I'm in Lousville, KY sitting in a hotel room, in the early afternoon. It's cold. It was only 52 degrees in here last night! The heat smelled- I woke up this morning smelling the French Toast from the downstairs lobby. Normally this aroma would have been the best smell ever but when you just want to sleep, I could have done without. But it loured me downstairs- I am thankful for the pretty good coffee.

Marriage. That's what I'm reading about. It's been subconsciously streaming through my mind, hell- don't we as woman, want to be married? Big dress, bridesmaids, flowers, CAKE, and oh, yeah that other person standing in front of an entire congregation and GOD confessing that he will love you for ever.

I'm starting to look at Marriage in a different perspective. As a merging of two families, in futile times, this allowed for a bigger clan. The clan offers protection and support. The bigger the clan the more support and protection against other clans. These clans grew bigger, and became Serfs, Lords, Ladies, Kings and Queens. The church got involved, marriage became a barder over kingdoms. Then there are other realms, arranged marriages, dowries, and my FAVORITE ghost marriages. Here in China, woman who made there wealth, they're own money!, could ask for a ghost marriage to a wealthy dead man. Shit. That works. Accumulate his wealth and yet be your own person- that's not looking like a bad decision.

Today there was an interesting commentator on the news. He said that girls are far out educated then the men. That parents of boys should beware- if the teacher says he's going to "catch up" in his reading and math skills- guess what, go get your son a new teacher because he's not going to excel. Well think about it, more woman because Doctors, Lawyers, Judges, Police, Nurses, the more education the more wealth, the less she is likely to find herself in a situation where she more then likely will be like me, single. Checking the single box on everything. And what about those boys who will be lacking in education, well how are they going to get wives? Where are they going to get wives? Cue Mail Order....

Some have told me that my travelling is not good. Sure I get tired- but it's an adventure. Men have always been scared of my travelling. Why? My fellow older women folk of the depression area would tell me I should be home with babies and keeping home for my husband. But who knows, maybe in the same breathe they would tell me to continue what I'm doing. But what if the men are scared that I'll meet someone better then them on the road? I don't have an answer, but I'm not going to stop doing what I believe is my adventure.

Anyway, back to marriage. Because I travel does it mean I will lack in the department? Do I have a predestined plan via the universe that I will be independant and strong and my own bread winner (that scares me)?

I do have one realization: infatuation.
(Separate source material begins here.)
First-principles data

MEAM (force field) run on MnFeCo3Ni3 intermetallic [R-3m], -0.8% biaxial strain in the (0001) plane finished: cell volume per atom = 11.1 Å³/atom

Quite a few of the men I have been with, seriously, has been an infatuation. Think about it. When I thought I couldn't breathe without this person. I can, I totally can but at those points, I was dying without them. My question to myself is- Was this person a friend? Did they love me for all my faults and yet join in whatever adventure I may encounter? NOPE- big FAT NOPE.

I'm done with the infatuation. Love can be romantic. Marriage can sound romantic. But it's also realistic. I'd like someone to get and be able to work with my faults. That'd be love. Someone who can put up with me. But on the other hand, a good, Clark Kent guy, whom I can love, he's going to have faults too. And I promise who ever that person is, I will love those faults.